The attorney for Fusion GPS founder Glenn Simpson told Senate investigators in a 300-page testimony transcript released Tuesday that a murder had been carried out as a result of the publication of an unverified and salacious dossier about Donald Trump.
"Somebody’s already been killed as a result of the publication of this dossier and no harm should come to anybody related to this honest work,” said Joshua Levy in the transcript, which was taken Aug. 22, but released by Sen. Dianne Feinstein, the ranking Democrat on the Senate Judiciary Committee.
"Somebody’s already been killed as a result of the publication of this dossier and no harm should come to anybody related to this honest work."
The cryptic reference spurred a guessing game about who the unlucky person was. The best guess, at least for now, seems to be a former KGB general, Oleg Erovinkin, who was found dead in the back of his car on a Moscow street in December 2016.
According to a January 2017 report in British newspaper The Telegraph, Erovinkin was a top aide to Igor Sechin, a former deputy prime minister who was named repeatedly throughout the dossier. The KGB chief was also suspected at the time of helping former MI6 spy Christopher Steele compile info on Trump for the dossier.
Erovinkin and alleged details of his death were published in the book, “Collusion: Secret Meetings, Dirty Money, and How Russia Helped Donald Trump win” by British journalist Luke Harding. It alleges that the street his body was found on in Moscow was desolate with no cafes or other businesses and not much pedestrian traffic, making it an ideal spot to carry out an assassination.
“The vehicle had halted in Kitaigorodsky Proyezd – a street devoid of pedestrians and home to government buildings and an unfinished office block,” reads a line from the book detailing where Erovinkin’s body and the car were found. “It was three weeks after [Center for Information Security head Sergei] Mikhailov’s arrest, Monday, December 26. At number 9 there is a military academy named after Peter the Great.
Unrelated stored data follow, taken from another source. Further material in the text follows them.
Relaxed structures from a DFT study of interstitial P in B4C (Cm)

They can include metastable forms and reference structures, such as a clean host or a free molecule. Learned potentials proposed many of the starting structures, and made any amorphous part.

A periodic cell (B96C24P, charge +2, net moment 1 μB), relaxed in r2SCAN with forces of up to 0.26 eV/Å left:
121
Lattice="-4.8622 0 8.8409 -8.7521 -5.594 -0.0004 8.7521 -5.594 0.0004" pbc="T T T"
B 0.698 -9.792 0.448
B -3.525 -6.972 0.501
B 0.679 -6.994 0.49
B 5.266 -6.95 0.51
B -3.48 -4.273 0.508
B 5.228 -4.241 0.5
B 0.838 -4.137 0.488
B 0.857 -1.441 0.479
B -2.027 -9.302 1.308
B -2.029 -7.498 1.312
B -6.381 -6.538 1.327
B 2.326 -6.432 1.276
B -6.442 -4.793 1.295
B 2.356 -4.668 1.311
B -1.988 -3.708 1.339
B -1.989 -1.912 1.333
B -0.646 -10.326 1.411
B -4.951 -7.501 1.415
B -0.658 -6.46 1.433
B -0.593 -4.663 1.421
B 3.796 -3.709 1.413
B -0.586 -0.945 1.417
B 3.853 -7.477 1.466
B -4.837 -3.729 1.48
B 2.394 -8.589 1.593
B 0.875 -6.937 2.218
B -7.882 -4.267 2.216
B 0.916 -4.159 2.248
B 0.924 -1.452 2.243
B -3.437 -6.988 2.258
B -3.386 -4.244 2.3
B 5.316 -4.229 2.254
B -3.406 -1.386 2.292
B -2.524 -8.404 2.764
B -6.956 -5.647 2.774
B 1.797 -5.565 2.767
B -2.492 -2.808 2.789
B -4.346 -8.405 2.897
C 1.326 -8.396 2.891
B -8.759 -5.645 2.903
B -0.007 -5.564 2.907
B -4.245 -2.812 2.976
C -3.292 -5.62 3.09
C 5.453 -5.6 3.083
C 1.075 -2.804 3.063
B -0.111 -8.414 3.287
B -4.635 -5.646 3.575
B 4.111 -5.569 3.563
B -0.251 -2.818 3.582
C -1.429 -8.405 3.975
C -5.991 -5.603 4.035
C 2.759 -5.598 4.034
C -1.585 -2.81 4.087
C -5.083 -8.401 4.369
C -9.455 -5.619 4.38
B -2.42 -5.627 4.404
C -0.7 -5.593 4.386
B 6.326 -5.592 4.4
B -6.765 -2.807 4.378
C -5.036 -2.808 4.393
B 1.939 -2.807 4.382
B -1.511 -9.75 4.89
B -1.51 -7.065 4.893
B -5.95 -6.965 4.91
B 2.823 -6.952 4.905
B -5.925 -4.252 4.908
B -1.564 -4.176 4.934
B 2.806 -4.241 4.908
B -1.564 -1.446 4.931
B -4.435 -9.3 5.738
B -4.437 -7.505 5.734
B -8.812 -6.514 5.745
B -0.044 -6.502 5.742
B -8.797 -4.716 5.736
B -0.058 -4.706 5.749
B -4.42 -3.719 5.745
B -4.42 -1.898 5.737
B -2.992 -10.256 5.81
B -7.401 -7.494 5.807
B 1.368 -7.491 5.791
B -2.991 -6.55 5.817
B -3.002 -4.714 5.822
B -7.384 -3.717 5.795
B 1.352 -3.714 5.81
B -3.004 -0.902 5.824
B -5.895 -6.97 6.646
B 2.879 -6.979 6.646
B -5.873 -4.226 6.65
B 2.859 -4.233 6.645
B -1.479 -9.775 6.66
B -1.471 -7.055 6.666
B -1.496 -4.189 6.675
B -1.497 -1.432 6.673
B -5.051 -8.395 7.15
B -9.373 -5.607 7.185
B -0.623 -5.614 7.192
B -4.992 -2.802 7.171
B -6.823 -8.4 7.27
B -11.172 -5.585 7.276
B -2.428 -5.615 7.284
B -6.776 -2.806 7.273
C -1.309 -8.441 7.5
C -5.772 -5.594 7.471
C 2.981 -5.612 7.468
C -1.376 -2.811 7.496
B -7.113 -5.622 7.942
B 1.639 -5.591 7.942
B -2.722 -2.806 7.951
C -4.281 -8.406 8.488
C -8.436 -5.611 8.489
C 0.318 -5.607 8.493
C -4.061 -2.789 8.469
P -2.62 -8.181 8.572
C -7.529 -8.4 8.776
C -11.928 -5.588 8.756
B -4.928 -5.559 8.799
B 3.817 -5.642 8.797
C -3.195 -5.535 8.764
B -9.107 -2.821 8.768
C -7.468 -2.803 8.793
B -0.505 -2.81 8.812

A periodic cell (B252C63P, charge -3), relaxed in r2SCAN:
316
Lattice="1.4589 0 13.2618 -10.6971 -8.391 -4.4211 10.6971 -8.391 4.4211" pbc="T T T"
B -8.323 -9.293 -3.071
B -8.326 -7.491 -3.068
B -5.376 -9.769 -2.157
B -5.387 -7.018 -2.137
B -4.504 -11.194 -1.639
B -8.882 -8.396 -1.626
B -4.505 -5.596 -1.624
B -6.3 -11.187 -1.528
B -6.304 -5.595 -1.502
C -5.248 -8.401 -1.323
B -2.215 -11.178 -0.843
B -6.586 -8.387 -0.835
B -2.208 -5.597 -0.847
C -3.556 -11.192 -0.349
C -7.926 -8.379 -0.337
C -3.547 -5.593 -0.342
C -2.642 -13.99 -0.031
B -0.008 -11.192 0.016
B -4.369 -8.395 -0.006
C -2.641 -8.41 -0.031
C -2.644 -2.793 -0.031
B -0.003 -0.004 0.011
B 0.933 -7.047 0.443
B 0.864 -15.349 0.534
B -3.492 -12.553 0.514
B 0.864 -12.626 0.539
B -3.502 -9.831 0.52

Guards turn back any errant drivers who try to enter the courtyard.”
Local media reports suggested at the time of his death that foul play was involved, but it was later claimed that his death was a result of a heart attack.
In the aftermath of his death, media reports speculated that Erovinkin was an unnamed informant for the dossier and Christo Grozev of Risk Management Lab, a think-tank based in Bulgaria claimed in a January 2017 Haaretz article alluded to the former KGB general being the main source of information for the dossier.
“Insiders have described Erovinkin to me alternately as ‘Sechin’s treasurer’ and ‘the go-between between Putin and Sechin,’" Grozev said to the newspaper. "One thing that everyone seems to agree – both in public and private sources – is that Erovinkin was Sechin’s closest associate.”
“I have no doubt that at the time Erovinkin died, Mr. Putin had Mr. Steele’s Trump dossier on his desk. He would – arguably – have known whether the alleged... story is based on fact or fiction," Grozev also said. "Whichever is true, he would have had a motive to seek and find the mole... He would have had to conclude that Erovinkin was at least a person of interest.”
Levy did not immediately return messages requesting information about who he was referring to.